We could stop the bullet at a total thickness of less than an inch, while the indentation on the back was less than 8 millimeters,”
Rabiei says. He continues,
“To put that in context, the NIJ standard allows up to 44 millimeters indentation in the back of an armor.”
The results of the study conducted were published in 2015.
The CMF can be developed in various ways. Essentially, a gas must be introduced into the foam to create the bubbles within. This can be achieved by melting the material and directly injecting a gas into the molten material (see diagram below). Other methods include adding blowing agents which evaporate at a lower temperature, off-gassing in the liquid metal. Pressurized hydrogen can also be used. The end result is a low density, incredibly strong metallic structure.
[Image Source: TMS]
However, toughness and light materials are not the only desirable traits across all industries. For instance, spacecraft and nuclear waste shipping containers are required to be immensely tough while simultaneously being able to withstand large quantities of heat and other forms of radiation. After another study was conducted later that year, the CMF revealed they are superb at blocking X-rays, gamma rays and neutron radiation while also absorbing the massive amounts of energy in the unfortunate event of a crash.
“This work means there’s an opportunity to use composite metal foam to develop safer systems for transporting nuclear waste, more efficient designs for spacecraft and nuclear structures, and new shielding for use in CT scanners,”

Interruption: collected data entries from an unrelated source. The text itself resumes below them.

First-principles data

intermetallic TiAu2 (space group I4/mmm, no. 139) by MS1 => mean atomic volume 16.5 A^3/atom; vs observed: volume 16.74 Å³/atom (diffraction)
HfZrCo2Zn (space group Imm2) by HSE06 => θ_D from elastic constants 274.8 K
W2VC2Si (space group Amm2, no. 38) by HSEsol+SOC => calculated electronic band gap 0.00 eV
scandium titanium tin nitride (Sc3TiSn2N2) (space group P3m1, no. 156) by PBEsol => mean atomic volume 15.8 A^3/atom
indium gallium yttrium nitride (InGaY2N4) (space group R3m, no. 160), +2.4% uniaxial deformation along [11-20] by TASK => calculated smallest valence-to-conduction band gap at the same k-point 1.586 eV
BaGeF6 (space group Fm-3m) by r2SCAN => D_calc 3.183 g cm⁻³, mean nearest-neighbor separation 1.899 angstrom, lattice parameter along the a axis 8.776 angstrom, average Ge-site bond length (6 nearest neighbors) 1.801 angstrom; vs observed: BaGeF6 (R-3m): density 4.56 g/cm³
Sc3In4Si2 (space group P-62m) by HSE12s => mean atomic volume 21.1 A^3/atom
Y4Se3SCl4 (space group Fmm2, no. 42), applied [100]–[001] shear of +0.75% by HSE06+D3(BJ) => wavenumber of the lowest-lying optical phonon at the Brillouin zone centre (negative if imaginary) 59.82 cm⁻¹
intermetallic AgIr7 (space group P4/mmm, no. 123), -1.5% biaxial strain parallel to (110), zero out-of-plane strain by HSE12s+SOC => electronic DOS in a window of about ±0.2 eV centered on the Fermi energy 0.651 states/eV per atom, energy relative to the unstrained structure 14.25 meV per atom, average in-plane stress (σ_xx + σ_yy)/2 (tensile > 0) -11.25 GPa
SbNS2Cl6 (space group Immm, no. 71) by PBEsol+D3 (remark: without LO-TO splitting) => ω_max(Γ) 1516 cm⁻¹
KYPo2 (space group P63/mmc) by SG4 => hole conductivity effective mass (directional harmonic mean) 0.294 m₀
Zr2Nb2CO3 (space group Cmmm, no. 65) by HSEsol => electronic DOS in a window of about ±0.2 eV centered on the Fermi energy 0.299 states/eV per atom
intermetallic ScAuCu (space group P4/mmm, no. 123) by r2SCAN+SOC => electronic DOS in a window of about ±0.4 eV centered on the Fermi energy 0.324 states/eV per atom
gallium aluminum nitride (GaAl2N3) (space group Immm, no. 71), -0.8% uniaxial deformation along [010] by MN12-SX => calculated smallest valence-to-conduction band gap at the same k-point 4.628 eV; vs observed: GaAl2N3 (alloy, P63mc): band gap 4.87 eV (film, optical transmittance and reflectance)
Li2Al2SiGe (space group P-4m2, no. 115) by LDA => Hill-averaged shear modulus G_H 55.01 GPa, isotropic Young's modulus in the Voigt–Reuss–Hill (VRH) scheme 129.3 GPa, highest zone-center phonon frequency of the computed cell 414.0 cm⁻¹, mixing enthalpy with respect to F-43m LiAlGe and F-43m LiAlSi -0.365 meV per atom, Voigt-Reuss-Hill Poisson ratio ν_VRH 0.176, polycrystalline longitudinal sound velocity 7.097 km/s
tetragonal LaVO4, under an applied pressure of 1.5 GPa by r2SCAN => mean atomic volume 15.0 A^3/atom; vs observed: LaVO4 (P21/c) at ambient pressure: volume 13.90 Å³/atom (293 K, diffraction)
nickel nitride (Ni8N) (space group Fm-3m, no. 225) by PBEsol => calculated electronic band gap 0.00 eV
intermetallic Hf3Zn2Ga (space group P-3m1, no. 164) by BEEF-vdW => formation energy per atom -0.22 eV per atom
zirconium telluride (ZrTe2) (space group R-3m, no. 166), -1.2% uniaxial deformation along [11-20] by rVV10 (remark: without LO-TO splitting) => ω_max(Γ) 202 cm⁻¹
hafnium titanium oxide (HfTi2O6) (space group P-31m, no. 162) by HSE06 => calculated smallest valence-to-conduction band gap at the same k-point 4.514 eV
scandium indium yttrium nitride (Sc2InY2N5) (space group I4mm, no. 107) by HSE06 => D_calc 5.815 g cm⁻³, mean nearest-neighbor separation 2.277 angstrom, lattice parameter along the a axis 3.325 angstrom, c-axis lattice parameter 23.38 angstrom, average Y-site bond length (6 nearest neighbors) 2.357 angstrom
intermetallic PtAu2 (space group I4/mmm, no. 139) by PBEsol => electronic DOS in a window of about ±0.2 eV centered on the Fermi energy 0.410 states/eV per atom, mean Fermi speed 8.333 10⁵ m/s, intraband plasma frequency ω_p (isotropic average) 7.022 eV, basal-plane Drude plasma energy ħω_p 7.228 eV, Drude plasma frequency for light polarized along c 6.593 eV, bulk resistivity × MFP, directional mean 8.746 10⁻¹⁶ Ω m²
magnesium molybdenum nitride (MgMoN2) (space group P6_3/mmc, no. 194), under biaxial strain of +2% in the (0001) plane by LDA => calculated electronic band gap 0.38 eV
RuNO2F6 (space group Cmmm, no. 65) by HSE06+D3(BJ) => K_0 15 GPa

The metal foams are also twice as effective as blocking heat compared to solid metallic counterparts of the same material. The bubbles within the metal act as insulators, only allowing heat to be conducted through the thin walls of the metal, extending the distance the heat travels as it curves and bends around the bubbles. The bubbles also act as shock absorbers, enabling the metal to be compressed more without compromising the structural integrity.
The technology behind the CMFs is only just becoming thoroughly understood. In future applications, many industries could be optimized and made many magnitudes more safe with the implementation of this metallic foam that is strong enough to obliterate an armor piercing round.